I could include personal anecdotes, drawing a line connecting my own experiences as a daughter (of divorce) and as a wife (of a busy, important professional) and as a mother (who has her own interests beyond parenthood) to this mausoleum family.
My discovery of the mausoleum on that sunny March day could encompass several lyrical paragraphs.
This could be absolutely epic, my best work yet.
Epic enough to… publish? I started poking around the sad corners of the Internet where aspiring writers hang out.
The local history magazine would want something very academic and well-researched. It has been a long time since I’ve worried about the Chicago Manual of Style, but this is something I could accomplish with enough motivation and some hand-holding from my almost-a-PhD reference librarian friend. Although… making academic research interesting is not exactly a writerly strength of mine.

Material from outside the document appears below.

face, and delay that by over 100 K. Near or below the simulated amounts of Si*, DFT's layers rebuild the face or react, so their saturation is unsure, and a real face may go on reacting.", "rev-vdW-DF2": 0.0, "r²SCAN+rVV10": 0.0, "optB88-vdW": 0.0, "RPBE": 0.0}], "agreement": {"margin": 25.0, "all methods but RPBE": {"on_each_member's_sign": {"agree": 0, "disagree": 0, "too_close_to_tell": 2}, "on_each_pair's_order": {"agree": 0, "disagree": 0, "too_close_to_tell": 1}}, "all methods": {"on_each_member's_sign": {"agree": 0, "disagree": 0, "too_close_to_tell": 2}, "on_each_pair's_order": {"agree": 0, "disagree": 0, "too_close_to_tell": 1}}, "r²SCAN+rVV10 against rev-vdW-DF2": {"on_each_member's_sign": {"agree": 0, "disagree": 0, "too_close_to_tell": 2}, "on_each_pair's_order": {"agree": 0, "disagree": 0, "too_close_to_tell": 1}, "mean_difference": 0.0, "mean_absolute_difference_as_percent_of_the_mean_size": null, "mean_absolute_difference_in_changes_between_members_as_percent_of_their_mean_size": null}, "optB88-vdW against rev-vdW-DF2": {"on_each_member's_sign": {"agree": 0, "disagree": 0, "too_close_to_tell": 2}, "on_each_pair's_order": {"agree": 0, "disagree": 0, "too_close_to_tell": 1}, "mean_difference": 0.0, "mean_absolute_difference_as_percent_of_the_mean_size": null, "mean_absolute_difference_in_changes_between_members_as_percent_of_their_mean_size": null}, "RPBE against rev-vdW-DF2": {"on_each_member's_sign": {"agree": 0, "disagree": 0, "too_close_to_tell": 2}, "on_each_pair's_order": {"agree":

What if I wanted it to be more of a memoir? I’m good at the memoir-type stuff. Who would want something like this? Is there an anthology of personal essays about cemeteries coming out soon?

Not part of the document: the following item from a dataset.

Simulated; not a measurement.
{"formula": "AgAuF4", "space_group": "I4/mcm", "property": "elastic stiffness", "method": {"name": "r²SCAN, from the stresses under strains of about 1% with the atoms relaxed, at 0 K", "program": "dft", "known_error": "In our tests of r²SCAN on semiconductors and insulators without moments, the bulk modulus was typically 6% from the measured one (167 crystals), and the shear modulus 4%, mostly too high (57)."}, "notes": ["The constants are the independent ones, in Voigt's notation, with x along a and y in the plane of a and b.", "The first three moduli are a polycrystal's, as Hill's means of Reuss's and Voigt's bounds, and they give the sound speeds and the Debye temperature. The hydrostatic bulk modulus is a single crystal's, in the limit of zero pressure. The minimum conductivity is Cahill's estimate of what vibrations alone would carry in the same solid fully disordered, at high temperature, and isn't the crystal's.", "An elastically stable crystal can still have unstable vibrations.", "The values leave out spin–orbit coupling.", "The remaining notes are on the crystal's structure and ground state.", "r²SCAN puts Cu's and Ag's filled d levels too high, so such a compound's gap is typically 1 to 2 eV too narrow, and can close."], "values": {"bulk_modulus_GPa": 52.2, "shear_modulus_GPa": 15.5, "young_modulus_GPa": 42.3, "poisson_ratio": 0.36, "elastically_stable": true, "elastic_constants_GPa": {"C11": 63.9, "C12": 41.5, "C13": 46.1, "C33": 79.7, "C44": 17.8, "C66": 19.2}, "density_g_per_cm3": 7.17, "hydrostatic_bulk_modulus_GPa": 51.6, "bulk_modulus_bounds_GPa": [51.6, 52.8], "shear_modulus_bounds_GPa": [15.1, 15.9], "universal_anisotropy_index": 0.28, "bulk_over_shear_modulus": 3.37, "young_moduli_along_x_y_z_GPa": [31.3, 31.3, 39.4], "linear_compressibilities_along_x_y_z_per_TPa": [8.1, 8.1, 3.18], "longitudinal_sound_speed_km_per_s": 3.19, "transverse_sound_speed_km_per_s": 1.47, "mean_sound_speed_km_per_s": 1.66, "debye_temperature_K": 201, "minimum_lattice_thermal_conductivity_W_per_m_K": 0.57}, "structure": {"cell": {"a": 5.731, "c": 10.746}, "sites": [["Ag", "4a", 0, 0, 0.25], ["Au", "4d", 0, 0.5, 0], ["F", "16l", 0.1709, 0.6709, 0.1277]], "relaxed_in": "r²SCAN", "starting_structure": "a measured one from the Crystallography Open Database"}, "ground_state": {"method": "r²SCAN", "program": "dft", "energy_above_hull_meV_per_atom": 0, "magnetic_order": "none"}, "run_times": {"this_property": ["r²SCAN relaxation in a fixed cell for the elastic constants, 4 runs (12 atoms, 5×5×5 k-mesh): from 8 s (3 steps) to 11 s (4 steps) on 16 vCPUs (AMD EPYC), summing to 38 s.", "r²SCAN relaxation in a fixed cell for the elastic constants (12 atoms, 5×5×5 k-mesh, 1 step): 8 s on 4 vCPUs (AMD EPYC).", "Together these used 11 vCPU-minutes."]}}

{"material": "amorphous Al₀.₇Ta₀.₃O₁.₈ on GaN", "family": "amorphous insulators on GaN and silicon carbide", "design": {"channel": "GaN", "host": "Al", "guest": "Ta", "share": 0.3, "nitrogen": 0}, "what": "one periodic stack of amorphous Al₀.₇Ta₀.₃O₁.₈ and GaN(0001), with two interfaces", "formula": "Al28Ga120Ta12H18N120O81", "method": "Quenched from the melt with the learned potential PET-MAD, and partly relaxed in r²SCAN with the channel's inner planes held. The barriers use this stack's line-up, HSE06 edges for the channel, and dielectric-dependent PBE0 edges for the vibrating glass. The channel is two mirrored halves, whose backs are capped with hydrogen and face each other across a gap.", "check_against_measurements": {"summary": "Barriers for holes were compared with 18 photoemission values from three groups, mostly of simple oxides on GaN. A change of insulator within one group's values was 0.63 eV off, against 1.03 eV for predicting no change, but among the metal oxides alone it was hardly better than predicting no change. Barriers for electrons failed the same check (1.6 eV off, no better than no change), and oxynitrides, the interface's own dipole and the other properties are unchecked.", "properties": {"barrier for holes": {"bar": "missed, with an error in a change of 0.63 eV, where 0.5 was allowed and predicting no change gives 1.03", "least_change_taken_as_resolved": "0.65 eV"}}, "failed": {"barrier for electrons": "an error in a change of 1.63 eV, against a bar of 0.50 and 1.60 for predicting no change"}}, "known_limit": "Against 12 measured cases on GaN and SiC, ten of this method's conduction edges were within about 0.8 eV, as often high as low. MgO's was about 3 eV too low, and that of an oxide of Al and Ti 1.5 eV too high. So a change in the barrier for electrons between insulators was no better than predicting none.", "caveats": ["By our own rule, a cell is partly crystallised if its cations' strongest Bragg peak is over half a perfect crystal's. Glassy ones have 0.15 to 0.4 of it, and some lie between.", "The hybrid's gaps of these glasses can miss those of real films by about 2 eV either way. Silica's is 9.9 eV against a measured 8.9 (Afanas'ev and Stesmans, 2000), and MgO's barriers on GaN are 2.3 eV for holes and 0.1 for electrons, against a measured 1.2 and 2.8 (Supardan and colleagues, 2019)."], "against_photoemission": "This very pair wasn't compared. In the check's Al₂O₃ on GaN, the insulator's conduction edge over the channel's valence edge is 0.13 eV above the median of 3 series of measurements (whose values span 0.8 eV), and the barrier for holes is within 0.1 eV of the median of 2 series of measurements (whose values span 0.8 eV). This design may miss by another amount.", "quench_ps": 13.8, "partly_crystallised": false, "strongest_bragg_peak_of_the_cations": 0.286, "barriers_ev": {"electrons": 2.163, "holes": 1.326}, "r2scan_gap_at_one_k_point_ev": 2.302, "largest_force_left_ev_angstrom": 0.073, "structure_from_learned_potential": {"lattice_angstrom": [[9.567, 5.524, 0.0], [-9.567, 5.524, 0.0], [0.0, 0.0, 45.451]], "sites_fractional": [["Ga", 0.9838, 0.4908, 0.6192], ["Ga", 0.1576, 0.8249, 0.618], ["Ga", 0.9967, 0.9992, 0.6172], ["Ga", 0.1591, 0.3296, 0.6145], ["Ga", 0.3206, 0.6589, 0.6175], ["Ga", 0.3245, 0.1622, 0.6153], ["Ga", 0.4912, 0.4987, 0.6151], ["Ga", 0.6629, 0.8258, 0.6171], ["Ga", 0.4952, 0.9993, 0.6156], ["Ga", 0.6524, 0.3272, 0.6161], ["Ga", 0.8256, 0.6589, 0.6183], ["Ga", 0.8265, 0.1611, 0.6174], ["N", 0.154, 0.6557, 0.6031], ["N", 0.3252, 0.994, 0.6031], ["N", 0.1586, 0.1622, 0.6015], ["N", 0.3256, 0.498, 0.6018], ["N", 0.4937, 0.8276, 0.605], ["N", 0.4887, 0.331, 0.6017], ["N", 0.6618, 0.6617, 0.6024], ["N", 0.8269, 0.9955, 0.6034], ["N", 0.6635, 0.1651, 0.6027], ["N", 0.8235, 0.4942, 0.6029], ["N", 0.9914, 0.8291, 0.6045], ["N", 0.9905, 0.329, 0.6035], ["Ga", 0.1646, 0.6646, 0.5605], ["Ga", 0.3318, 0.9989, 0.5601], ["Ga", 0.1656, 0.1659, 0.5594], ["Ga", 0.3326, 0.5002, 0.5595], ["Ga", 0.4993, 0.8321, 0.5607], ["Ga", 0.4989, 0.3333, 0.5595], ["Ga", 0.6668, 0.6661, 0.5599], ["Ga", 0.8329, 0.9998, 0.5604], ["Ga", 0.667, 0.167, 0.5599], ["Ga", 0.8328, 0.4998, 0.5604], ["Ga", 0.9988, 0.8326, 0.5609], ["Ga", 0.9985, 0.3335, 0.5604], ["N", 0.0, 0.5, 0.5461], ["N", 0.1667, 0.8333, 0.5461], ["N", 0.0, 0.0, 0.5461], ["N", 0.1667, 0.3333, 0.5461], ["N", 0.3333, 0.6667, 0.5461], ["N", 0.3333, 0.1667, 0.5461], ["N", 0.5, 0.5, 0.5461], ["N", 0.6667, 0.8333, 0.5461], ["N", 0.5, 0.0, 0.5461], ["N", 0.6667, 0.3333, 0.5461], ["N", 0.8333, 0.6667, 0.5461], ["N", 0.8333, 0.1667, 0.5461], ["Ga", 0.0, 0.5, 0.503], ["Ga", 0.1667, 0.8333, 0.503], ["Ga", 0.0, 0.0, 0.503], ["Ga", 0.1667, 0.3333, 0.503], ["Ga", 0.3333, 0.6667, 0.503], ["Ga", 0.3333, 0.1667, 0.503], ["Ga", 0.5, 0.5, 0.503], ["Ga", 0.6667, 0.8333, 0.503], ["Ga", 0.5, 0.0, 0.503], ["Ga", 0.6667, 0.3333, 0.503], ["Ga", 0.8333, 0.6667, 0.503], ["Ga", 0.8333, 0.1667, 0.503], ["N", 0.1667, 0.6667, 0.4889], ["N", 0.3333, 1.0, 0.4889], ["N", 0.1667, 0.1667, 0.4889], ["N", 0.3333, 0.5, 0.4889], ["N", 0.5, 0.8333, 0.4889], ["N", 0.5, 0.3333, 0.4889], ["N", 0.6667, 0.6667, 0.4889], ["N", 0.8333, 1.0, 0.4889], ["N", 0.6667, 0.1667, 0.4889], ["N", 0.8333, 0.5, 0.4889], ["N", 0.0, 0.8333, 0.4889], ["N", 1.0, 0.3333, 0.4889], ["Ga", 0.1667, 0.6667, 0.4459], ["Ga", 0.3333, 1.0, 0.4459], ["Ga", 0.1667, 0.1667, 0.4459], ["Ga", 0.3333, 0.5, 0.4459], ["Ga", 0.5, 0.8333, 0.4459], ["Ga", 0.5, 0.3333, 0.4459], ["Ga", 0.6667, 0.6667, 0.4459], ["Ga", 0.8333, 1.0, 0.4459], ["Ga", 0.6667, 0.1667, 0.4459], ["Ga", 0.8333, 0.5, 0.4459], ["Ga", 0.0, 0.8333, 0.4459], ["Ga", 1.0, 0.3333, 0.4459], ["N", 0.0, 0.5, 0.4318], ["N", 0.1667, 0.8333, 0.4318], ["N", 0.0, 0.0, 0.4318], ["N", 0.1667, 0.3333, 0.4318], ["N", 0.3333, 0.6667, 0.4318], ["N", 0.3333, 0.1667, 0.4318], ["N", 0.5, 0.5, 0.4318], ["N", 0.6667, 0.8333, 0.4318], ["N", 0.5, 0.0, 0.4318], ["N", 0.6667, 0.3333, 0.4318], ["N", 0.8333, 0.6667, 0.4318], ["N", 0.8333, 0.1667, 0.4318], ["Ga", 0.0, 0.5, 0.3887], ["Ga", 0.1667, 0.8333, 0.3887], ["Ga", 0.0, 0.0, 0.3887], ["Ga", 0.1667, 0.3333, 0.3887], ["Ga", 0.3333, 0.6667, 0.3887], ["Ga", 0.3333, 0.1667, 0.3887], ["Ga", 0.5, 0.5, 0.3887], ["Ga", 0.6667, 0.8333, 0.3887], ["Ga", 0.5, 0.0, 0.3887], ["Ga", 0.6667, 0.3333, 0.3887], ["Ga", 0.8333, 0.6667, 0.3887], ["Ga", 0.8333, 0.1667, 0.3887], ["N", 0.1667, 0.6667, 0.3747], ["N", 0.3333, 1.0, 0.3747], ["N", 0.1667, 0.1667, 0.3747], ["N", 0.3333, 0.5, 0.3747], ["N", 0.5, 0.8333, 0.3747], ["N", 0.5, 0.3333, 0.3747], ["N", 0.6667, 0.6667, 0.3747], ["N", 0.8333, 1.0, 0.3747], ["N", 0.6667, 0.1667, 0.3747], ["N", 0.8333, 0.5, 0.3747], ["N", 0.0, 0.8333, 0.3747], ["N", 1.0, 0.3333, 0.3747], ["H", 0.3333, 1.0, 0.3522], ["H", 0.1667,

Perhaps American Cemetery & Cremation Magazine would want this if I could turn it into a touching advertisement for mausoleums? Is that my angle?
I tried to write it for all these markets. I spent a lot of time agonizing over the themes and how to present the dry facts of a person’s life in a compelling way. I inserted references. I wrote long, imaginative paragraphs about how these people felt and loved and lived and died. I dipped erratically into my own life experiences. And yes, I did look up the top speed of a car in 1916.
And I deleted all of it: every paragraph, every perfectly constructed sentence. BACKSPACE FOREVER. Back to the top of the blank page. Over and over I did this, for days.
I finally acknowledged the crisis I was having. I cannot write this for a market. There is only one way (for me) to write it and in order to do that I have to slam the door on submission guidelines and editors and marketability.
I have to write it for the blog, because the blog can be anything.
Last Friday I sat down with the blank Word document and I spent five hours writing a rough draft of about 2,000 words. It is messy–my first drafts always are–but the scaffolding is in place for revisions to work their magic.
Is it going to be good? I think so.
Is it going to be great? Well… I wouldn’t go that far.
But it doesn’t really matter because it’s for the blog now and the blog can be whatever I want it to be. Some of my readers will wade through the whole thing and enjoy it. Others will abandon ship by the end of the second paragraph because it’s too damn wordy and they are probably right about that.
At least I wrote it, and I never would have if not for the existence of this blog.
But I hope that eventually someone with either more talent or more motivation than me picks this up and writes a really good academic piece for Minnesota History Magazine.